OBJECTIVES: The study of causal processes using a longitudinal design is often hampered by two methodological problems. First, the lagged effects of a predictor variable on an outcome variable tend to be weak after control for a previous measure of this outcome. One approach that is advocated when effects are weak is to increase the extremeness of the study groups; this step often increases the significance and sizes of effects. Second, causal links are often mediated through third variables, and thus relatively complex mediational analyses are needed to understand the causal processes underlying particular associations. The present paper shows whether and when these two approaches are useful in longitudinal research.

METHODS: The two approaches were evaluated using data from a three-wave study among 1251 newcomers from various Western countries (mean age 20.6 years, 59% female).
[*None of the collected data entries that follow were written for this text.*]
Relaxed structures: MnS

Hydrostatic pressure was applied to MnS. The atoms and the lattice relaxed at each pressure.

MnS (P63mc), at 3 GPa, spin-polarized, not the ground state, relaxed in PBEsol (VASP):
{"group": "P6_3mc", "cell": {"a": 3.84, "c": 6.222}, "sites": [["Mn", "2b", "1/3", "2/3", 0.004], ["S", "2b", "1/3", "2/3", 0.626]]}

MnS (P63mc), at 4.5 GPa, spin-polarized, not the ground state, relaxed in PBEsol (VASP):
{"group": "P6_3mc", "cell": {"a": 3.796, "c": 6.181}, "sites": [["Mn", "2b", "1/3", "2/3", 0.0033], ["S", "2b", "1/3", "2/3", 0.6267]]}

MnS (P63mc), at 6 GPa, spin-polarized, not the ground state, relaxed in PBEsol (VASP):
{"group": "P6_3mc", "cell": {"a": 2.809, "c": 7.153}, "sites": [["Mn", "2b", "1/3", "2/3", 0.9691], ["S", "2b", "1/3", "2/3", 0.6609]]}

Relaxed structures: Hf4TiCN4

A uniaxial stress strained Hf4TiCN4 along [11-20]. Positive strain is tensile. The atoms and the rest of the lattice relaxed, so that the only stress is the imposed one.

Hf4TiCN4 (R3m), -0.75% uniaxial strain along [11-20], relaxed in PBE (VASP):
{"group": "Cm", "cell": {"a": 5.537, "b": 3.168, "c": 13.13, "beta": 97.98}, "sites": [["C", "2a", 0.4031, 0.5, 0.7078], ["Hf", "2a", 0.2028, 0, 0.6083], ["Hf", "2a", 0.3003, 0.5, 0.3997], ["Hf", "2a", 0.3992, 0, 0.1985], ["Hf", "2a", 0.4974, 0.5, 0.9935], ["N", "2a", 0.0005, 0.5, 0.5002], ["N", "2a", 0.1, 0, 0.2998], ["N", "2a", 0.1981, 0.5, 0.0954], ["N", "2a", 0.2987, 0, 0.8983], ["Ti", "2a", 0.0999, 0.5, 0.7986]]}

Hf4TiCN4 (R3m), +0.75% uniaxial strain along [11-20], relaxed in PBE (VASP):
{"group": "Cm", "cell": {"a": 5.52, "b": 3.216, "c": 13.078, "beta": 98.17}, "sites": [["C", "2a", 0.0979, 0, 0.2924], ["Hf", "2a", 0.0018, 0, 0.0067], ["Hf", "2a", 0.1002, 0.5, 0.8014], ["Hf", "2a", 0.2006, 0, 0.6004], ["Hf", "2a", 0.2972, 0.5, 0.3915], ["N", "2a", 0.0005, 0.5, 0.5001], ["N", "2a", 0.1997, 0.5, 0.1013], ["N", "2a", 0.3012, 0, 0.9046], ["N", "2a", 0.4001, 0.5, 0.7002], ["Ti", "2a", 0.4008, 0, 0.2014]]}

Hf4TiCN4 (R3m), +1.5% uniaxial strain along [11-20], relaxed in PBE (VASP):
{"group": "Cm", "cell": {"a": 5.511, "b": 3.24, "c": 13.052, "beta": 98.26}, "sites": [["C", "2a", 0.0984, 0, 0.2925], ["Hf", "2a", 0.0015, 0, 0.0067], ["Hf", "2a", 0.0998, 0.5, 0.8013], ["Hf", "2a", 0.201, 0, 0.6006], ["Hf", "2a", 0.2972, 0.5, 0.3915], ["N", "2a", 0.001, 0.5, 0.5002], ["N", "2a", 0.1989, 0.5, 0.101], ["N", "2a", 0.3008, 0, 0.9046], ["N", "2a", 0.4002, 0.5, 0.7002], ["Ti", "2a", 0.4012, 0, 0.2014]]}

Hf4TiCN4 (R3m), +1.5% uniaxial strain along [11-20], other dimensions held, relaxed in PBE (VASP):
{"group": "Cm", "cell": {"a": 5.528, "b": 3.24, "c": 13.104, "beta": 98.08}, "sites": [["C", "2a", 0.4016, 0.5, 0.7074], ["Hf", "2a", 0.2029, 0, 0.6086], ["Hf", "2a", 0.2991, 0.5, 0.3994], ["Hf", "2a", 0.4001, 0, 0.1987], ["Hf", "2a", 0.4985, 0.5, 0.9933], ["N", "2a", 0.0998, 0, 0.2998], ["N", "2a", 0.1991, 0.5, 0.0954], ["N", "2a", 0.3011, 0, 0.8992], ["N", "2a", 0.4991, 0, 0.4997], ["Ti", "2a", 0.0986, 0.5, 0.7984]]}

RESULTS: Although the significances and effect sizes indeed increased with increasing extremeness of the study groups, extreme-groups analysis in the context of a longitudinal design may grossly bias findings. Cross-sectional applications of mediation analysis cannot provide evidence for any mediational model. Longitudinal models are better suited for examining mediation.

CONCLUSIONS: Rather than using extreme-groups analysis to obtain significant effects across time, researchers should maximize the amount of change in their data by focusing on groups for which change can be expected. Especially multiphase longitudinal data sets offer good opportunities for analyzing mediation models.